In many ways, the typical victory gardener was precisely the kind of “city folk” the Department of Agriculture had tried to discourage in the early years of the war. Home food production, after all, was already a common practice throughout rural Canada and the transformation of pre-war kitchen gardens to victory gardens was, in most rural areas, largely in name only. Because the goal was to increase the acreage of land devoted to food production, the ideal victory garden was one that transformed urban land into agricultural space. Municipalities, private owners of vacant land and even grassroots organizations around the country like Victoria’s Victory Garden Brigade or the Community Garden League of Greater Montréal offered up land to gardeners, usually for a small annual fee.

Victory Garden
Metropolitan Life Insurance Company employees tending to tomatoes in a Victory Garden (1939-1945).
Toronto Victory Garden, Fleet St.
Fleet St. gardens, Augustino Ditomasa, 9 May 1940. Photographer: John H. Boy.n
Vancouver Victory Garden
B.C. Telephone victory garden, 1943. Photographer: Alfred Donald (Don) Coltman.
Children in the Victory Garden - Montréal
Children in the victory garden at the Montréal Botanical Garden/Herménégilde Lavoie, 1943.

Despite these efforts to create public spaces for gardening open to everyone, victory gardening appears to have been most common among better-off, urban homeowners. According to the most extensive wartime survey of wartime victory gardens, 82 per cent were being cultivated at the home of the householder, 15 per cent were in a nearby vacant lot and only 3 per cent were in a community garden area. In fact, some believed that victory gardening on vacant public lands never even reached the levels of the relief gardens planted during the Great Depression.
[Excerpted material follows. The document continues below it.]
on H to F, def2-TZVP on heavier atoms (less the main groups' f functions), and diffuse functions on N, chalcogens and halogens. They were ranked by their free energy in ωB97M-V, the main method, less 8 kJ/mol for each bound water, which is our estimate of its gain from outer waters. The lowest was given outer waters, as were any close second and any likely form with one or two more bound waters, which may last only among outer ones. The lowest of those was then taken, by that method and the potential's vibrations. It's used in every method. The model with no outer waters uses the form from which that cluster was begun, which needn't be its own lowest. Except under its clusters, a species is described below as it is with no outer waters.", "outer_waters": "The learned potential searched about 250 arrangements of the outer waters on that form, and B3LYP-D4 relaxed the whole of the likeliest cluster in which the solute keeps its protons and ligands. Its vibrations are from one-sided differences of DFT's forces, less the potential's estimate of their anharmonic error. A solute X has the chemical potential of X(H₂O)₁₂, less that of (H₂O)₁₂ at a twelfth of the liquid's concentration. One minimum so stands for the liquid's many arrangements. The solute's conformation isn't searched again among the waters, so it may keep an inner hydrogen bond that they would really open. A free ligand, or an ion with only water's ligands, has the mean of up to three independent searches. Any CCSD(T) value with outer waters is ωB97M-V's, plus what CCSD(T) changes in the reaction without them, in which each proton is for this counted as H₃O⁺ less H₂O. There is none if a species has another form among the waters.", "free_energies": "All methods share the terms for nuclear motion: a rigid rotor with B3LYP-D4's unscaled harmonic vibrations, from differences of its forces, with Grimme's free-rotor entropy for modes under about 100 cm⁻¹. Small imaginary wavenumbers, which waters' nearly free turns often give, count as real. The terms include the spin's multiplicity and the symmetry number, which for a complex and its clusters is that of its donors on the nearest ideal polyhedron, halved if it's chiral and its ligand isn't. A linear complex has the whole molecule's, if that is larger. Other forms, conformers and orbital degeneracy aren't counted. Solutes are at 1 mol/L, and water is the pure liquid.", "energies": "Final energies are single points by PySCF, in the def2-TZVPD basis with density fitting, in SMD's continuum of water at 25 °C, with SMD18's radii for Br and I and at least 2 Å for each metal. Elements past Kr have def2's scalar-relativistic core potentials, and there is no other relativity, no spin–orbit coupling and no counterpoise correction. The second continuum is C-PCM, with 1.2 times the van der Waals radii (1.32 Å for H, and at least 2.4 Å for metals) and no surface tensions. The values in a vacuum are on the same structures. There most ions with two or more negative charges don't bind their last electrons, which only the basis holds in. CCSD(T) is a composite estimate of its basis limit in a vacuum, with ωB97M-V's solvation energy added: Hartree–Fock in quadruple zeta, MP2's correlation extrapolated from triple and quadruple zeta (both by PySCF), and Psi4's DLPNO-CCSD(T) less its local MP2 in triple zeta, with its normal cut-offs, but for a tight one on pairs and looser ones on triples. The bases are jun-cc-pV(n+d)Z for H, B to F and Al to Cl, cc-pwCVnZ for the d block, and aug-cc-pwCVnZ less its highest diffuse shell for the heavier p block, with core potentials from Cu on. The d block's outer cores and the heavier p block's d shells are correlated, and other cores are frozen. On 14 small reactions of ours, the local approximation was 0.014 eV (0.6% of their mean size) from canonical CCSD(T) on average, and at most 0.04 eV (3%), and bound every complex a little too weakly.", "water": "With outer waters, a water molecule's chemical potential is the step from (H₂O)₁₂ to (H₂O)₁₃, by the means of about 16 searches of each. Without them, it's that of one molecule in the continuum, at 55.34 mol/L.", "properties": "Charges, spins and Wiberg's bond orders are of ωB97M-V's orbitals in SMD, in intrinsic atomic orbitals that are built on the free atoms' Hartree–Fock orbitals. The frontier levels are that calculation's too, where the lowest empty one is often a diffuse state, and the dipole is about the centre of mass.", "tests": "Of 210 species that were searched again with twice the starts, 7 came out over 14 kJ/mol lower with outer waters, which is 2.5 powers of ten in a constant, and 5 as much higher. The largest fall was 20 kJ/mol. Of 893 searches of outer waters on ions that had several, 4 ended over 25 kJ/mol above another. Such a stray is left out, but wouldn't be noticed in a complex with a ligand, which has only one. In 91 reactions with no outer waters, ωB97M-V/def2-QZVPPD was 3.0 kJ/mol from the main method on average (4.7% of their free energies' mean size). In 91 reactions with no outer waters, ωB97M-V by Psi4 was 0.9 kJ/mol from the main method on average (1.4% of their free energies' mean size).", "runs": "The runs below include those on rival forms, whose warnings needn't apply to the forms that are used."}, "results": [{"model": "with 12 outer waters", "equation": "[Ti(OH)₄(H₂O)₂] + C₃H₇NO₂ ⇌ [Ti(C₃H₆NO₂)(OH)₃(H₂O)] + 2 H₂O", "known_error": "We found too few measured constants of this sort to check it. As a rough guide, this is the check of our binding constants. Against 287 binding constants that were measured, or follow from measured constants, ωB97M-V's values with 12 outer waters were 1.8 powers of ten off on average (52% of their mean size), with a mean error of +0.6.", "scatter": "Independent searches of one solute's outer waters scatter by about 6 kJ/mol, which here is a standard deviation of about 1.4 in the value.", "log₁₀ K of exchange": {"ωB97M-V": 5.6, "PBE0-D3(BJ)": 6.5, "r²SCAN-D4": 4.4, "CCSD(T)": 6.5}, "agreement": "The 4 methods agree in sign, and span 2.1, or 38% of ωB97M-V's value. They share the structures and the model of the water, whose errors aren't in that spread."}, {"model": "with no outer waters", "equation": "[Ti(OH)₄(H₂O)₂] + C₃H₇NO₂ ⇌ [Ti(C₃H₆NO₂)(OH)₃(H₂O)] + 2 H₂O", "known_error": "We found too few measured constants of this sort to check it. As a rough guide, this is the check of our binding constants. Against 287 binding constants that were measured, or follow from measured constants, ωB97M-V's values with no outer waters were 8.1 powers of ten off on average (232% of their mean size), with a mean error of +8.0.", "log₁₀ K of exchange": {"ωB97M-V": 8.7, "PBE0-D3(BJ)": 9.0, "r²SCAN-D4": 7.4, "LC-ωPBE-D3(BJ)": 9.7, "CCSD(T)": 9.5}, "agreement": "The 5 methods agree in sign, and span 2.3, or 26% of ωB97M-V's value. They share the structures and the model of the water, whose errors aren't in that spread.", "in_another_continuum": {"ωB97M-V in C-PCM": 11.2}}], "free_energy's_parts_kJ_per_mol": {"ωB97M-V energy in a vacuum": -155.8, "ωB97M-V SMD solvation": 115.8, "B3LYP-D4 nuclear motion, with spin and symmetry": -9.5, "total with no outer waters": -49.4, "ωB97M-V change to the model with outer waters": 17.2, "total with 12 outer waters": -32.2}, "species": [{"species": "[Ti(OH)₄(H₂O)₂]", "spin": "singlet", "coordination_number": 6, "shape": "distorted octahedral", "opposite_each_other": ["H₂O and OH", "H₂O and OH", "OH and OH"], "bonds_to_the_centre": [{"donor": "OH", "B3LYP-D4_lengths_Å": [1.843, 1.851, 1.873, 1.9], "ωB97M-V_bond_orders": [0.96, 0.92, 0.86, 0.77]}, {"donor": "H₂O", "B3LYP-D4_lengths_Å": [2.32, 2.424], "ωB97M-V_bond_orders": [0.22, 0.17]}], "ωB97M-V_charges_e": {"Ti": 1.49, "OH, on average": -0.43, "H₂O, on average": 0.12}, "most_positive_proton": {"on": "O", "ωB97M-V_charge_e": 0.427, "B3LYP-D4_bond_length_Å": 0.97}, "ωB97M-V_levels_eV": {"highest filled": -10.737, "lowest empty": 0.595}, "ωB97M-V_dipole_D": 10.85, "ωB97M-V_SMD_solvation_energy_kJ_per_mol": -156.3, "CCSD_T1_diagnostic": 0.0224, "B3LYP-D4_zero_point_energy_kJ_per_mol": 260.5, "symmetry_number": 2, "searched": {"relaxations by the learned potential": 264, "constitutions ranked by DFT": 17, "forms that DFT began to relax": 7}, "other_forms": [{"form": "[Ti(OH)₄]", "spin": "singlet", "shape": "tetrahedral", "donors": {"OH": 4}, "free_energy_above_it_with_no_outer_waters_kJ_per_mol": {"ωB97M-V": -23.2, "PBE0-D3(BJ)": -31.7, "r²SCAN-D4": -17.3, "LC-ωPBE-D3(BJ)": -33.4}}, {"form": "[Ti(OH)₄(H₂O)]", "spin": "singlet", "shape": "trigonal bipyramidal", "donors": {"OH": 4, "H₂O": 1}, "free_energy_above_it_with_no_outer_waters_kJ_per_mol": {"ωB97M-V": -15.1, "PBE0-D3(BJ)": -18.9, "r²SCAN-D4": -11.7, "LC-ωPBE-D3(BJ)": -19.8}}], "forms_compared_with_outer_waters": {"about": "Each is from its own search, and as DFT left it. Their free energies are by ωB97M-V and the learned potential's vibrations, and are unsure by about 10 kJ/mol.", "forms": [{"form": "[Ti(OH)₄(H₂O)₂]", "spin": "singlet", "shape": "octahedral", "donors": {"OH": 4, "H₂O": 2}, "free_energy_kJ_per_mol": 0}, {"form": "[Ti(OH)₄(H₂O)]", "spin": "singlet", "shape": "trigonal bipyramidal", "donors": {"OH": 4, "H₂O": 1}, "free_energy_kJ_per_mol": 0}, {"form": "[Ti(OH)₄]", "spin": "singlet", "shape": "tetrahedral", "donors": {"OH": 4}, "free_energy_kJ_per_mol": 4}]}, "its_clusters_with_outer_waters": [{"hydrogen_bonds_given_to_the_outer_waters": 8, "hydrogen_bonds_taken_from_them": 6, "ωB97M-V_charge_on_them_e": 0.03, "B3LYP-D4_bonds_to_the_centre_Å": {"OH": [1.845, 1.846, 1.859, 1.969], "H₂O": [2.232, 2.536]}, "ωB97M-V_chemical_potential_less_that_with_no_outer_waters_kJ_per_mol": 7.1}, {"hydrogen_bonds_given_to_the_outer_waters": 6, "hydrogen_bonds_taken_from_them": 6, "ωB97M-V_charge_on_them_e": 0.01, "B3LYP-D4_bonds_to_the_centre_Å": {"OH": [1.823, 1.834, 1.872, 1.958], "H₂O": [2.372, 2.415]}, "ωB97M-V_chemical_potential_less_that_with_no_outer_waters_kJ_per_mol": -1.8}]}, {"species": "C₃H₇NO₂", "spin": "singlet", "the_ligands'_movable_protons_are_on": {"amine N": 1}, "most_positive_proton": {"on": "N", "ωB97M-V_charge_e": 0.387, "B3LYP-D4_bond_length_Å": 1.028}, "ωB97M-V_most_negative_donor's_charge_e": -0.76, "ωB97M-V_levels_eV": {"highest filled": -9.935, "lowest empty": 1.035}, "ωB97M-V_dipole_D": 15.22, "ωB97M-V_SMD_solvation_energy_kJ_per_mol": -184.0, "CCSD_T1_diagnostic": 0.0149, "B3LYP-D4_zero_point_energy_kJ_per_mol": 286.6, "symmetry_number": 1, "searched": {"relaxations by the learned potential": 352, "constitutions ranked by DFT": 4, "forms that DFT began to relax": 12}, "its_clusters_with_outer_waters": [{"hydrogen_bonds_given_to_the_outer_waters": 2, "hydrogen_bonds_taken_from_them": 5, "ωB97M-V_charge_on_them_e": -0.18, "ωB97M-V_chemical_potential_less_that_with_no_outer_waters_kJ_per_mol": -11.4}, {"hydrogen_bonds_given_to_the_outer_waters": 2, "hydrogen_bonds_taken_from_them": 4, "ωB97M-V_charge_on_them_e": -0.12, "ωB97M-V_chemical_potential_less_that_with_no_outer_waters_kJ_per_mol": -6.8}, {"hydrogen_bonds_given_to_the_outer_waters": 3, "hydrogen_bonds_taken_from_them": 5, "ωB97M-V_charge_on_them_e": -0.12, "ωB97M-V_chemical_potential_less_that_with_no_outer_waters_kJ_per_mol": -10.7}]}, {"species": "[Ti(C₃H₆NO₂)(OH)₃(H₂O)]", "spin": "singlet", "coordination_number": 6, "shape": "distorted octahedral", "opposite_each_other": ["H₂O and OH", "OH and amine N of C₃H₆NO₂", "OH and carboxyl O of C₃H₆NO₂"], "bonds_to_the_centre": [{"donor": "carboxyl O of C₃H₆NO₂", "B3LYP-D4_lengths_Å": [2.022], "ωB97M-V_bond_orders": [0.48]}, {"donor": "amine N of C₃H₆NO₂", "B3LYP-D4_lengths_Å": [2.233], "ωB97M-V_bond_orders": [0.34]}, {"donor": "OH", "B3LYP-D4_lengths_Å": [1.836, 1.841, 1.853], "ωB97M-V_bond_orders": [0.98, 0.95, 0.93]}, {"donor": "H₂O", "B3LYP-D4_lengths_Å": [2.302], "ωB97M-V_bond_orders": [0.21]}], "ωB97M-V_charges_e": {"Ti": 1.47, "C₃H₆NO₂": -0.44, "OH, on average": -0.39, "H₂O": 0.13}, "most_positive_proton": {"on": "O", "ωB97M-V_charge_e": 0.431, "B3LYP-D4_bond_length_Å": 0.971}, "ωB97M-V_levels_eV": {"highest filled": -10.221, "lowest empty": 0.598}, "ωB97M-V_dipole_D": 12.58, "ωB97M-V_SMD_solvation_energy_kJ_per_mol": -162.9, "CCSD_T1_diagnostic": 0.0212, "B3LYP-D4_zero_point_energy_kJ_per_mol": 421.6, "symmetry_number": 1, "searched": {"relaxations by the learned potential": 220, "constitutions ranked by DFT": 32, "forms that DFT began to relax": 9}, "other_forms": [{"form": "[Ti(C₃H₆NO₂)(OH)₃]", "spin": "singlet", "shape": "trigonal bipyramidal", "donors": {"amine N of C₃H₆NO₂": 1, "carboxyl O of C₃H₆NO₂": 1, "OH": 3}, "free_energy_above_it_with_no_outer_waters_kJ_per_mol": {"ωB97M-V": 6.6, "PBE0-D3(BJ)": 1.4, "r²SCAN-D4": 7.3, "LC-ωPBE-D3(BJ)": 1.8}}], "B3LYP-D4_harmonic_wavenumbers_cm⁻¹": "46 55 81 124 136 144 167 184 192 213 220 225 238 241 248 260 274 299 338 378 415 482 493 512 534 549 563 603 609 644 664 679 780 866 941 1021 1046 1131 1151 1224 1296 1358 1376 1393 1443 1448 1573 1582 1667 3036 3060 3123 3141 3472 3548 3753 3793 3802 3815 3832", "B3LYP-D4_atoms_Å": "Ti 0.000 0.000 0.000; N 0.906 -2.027 -0.236; C 0.372 -2.996 0.741; C 1.340 -4.125 1.071; C -0.106 -2.212 1.968; O -0.311 -0.948 1.758; O -0.317 -2.764 3.049; H 1.914 -1.911 -0.100; H 0.780 -2.374 -1.189; H -0.550 -3.417 0.305; H 0.882 -4.833 1.777; H 1.606 -4.673 0.155; H 2.262 -3.726 1.524; O 0.911 0.445 -1.537; O -1.615 -0.519 -0.701; O -0.427 1.658 0.709; O 2.043 0.264 1.026; H 1.554 -0.072 -2.045; H -1.743 -0.620 -1.657; H 0.092 2.104 1.396; H 1.997 0.349 1.991; H 2.539 1.041 0.720", "its_clusters_with_outer_waters":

In Québec City and Toronto, for instance, it was estimated that the acreage tilled by victory gardeners on public lands in 1943 was only 25 and 50 per cent, respectively, of the land that had been under cultivation by Depression era relief gardeners. According to one investigator, the message was clear: “the appeal to patriotism together with individual fears of possible food shortages were not as potent as absolute necessity in promoting home gardening.”

Not only was the typical victory garden usually planted on private property, but they were also often being tended by inexperienced gardeners. This was partly reflected in the prescriptive literature about victory gardens as well as by the prominence of new entrants into the garden, particularly young children and men. For many proponents of victory gardening, the movement of amateurs into the field of gardening was one of the campaign’s benefits: it was teaching Canadians a new set of domestic skills which, in the process, increased their self-sufficiency and encouraged them to gain new respect for farmers and other food producers. For the government, though, it pointed to the potential waste inherent in the practice.

Significance

In the end, though, the real value of victory gardens lay in their importance as a symbolic, rather than as a purely productive, activity — something that the government began to recognize by 1943. From a morale standpoint, victory gardens linked a wholesome and familiar form of domestic labour to a larger war effort in a way that could both include the entire family, and was also highly visible to friends and neighbours. The victory garden, in other words, provided a powerful domestic venue for home-front participation in the larger war effort and, for many, an enjoyable diversion from the less pleasant realities of total war.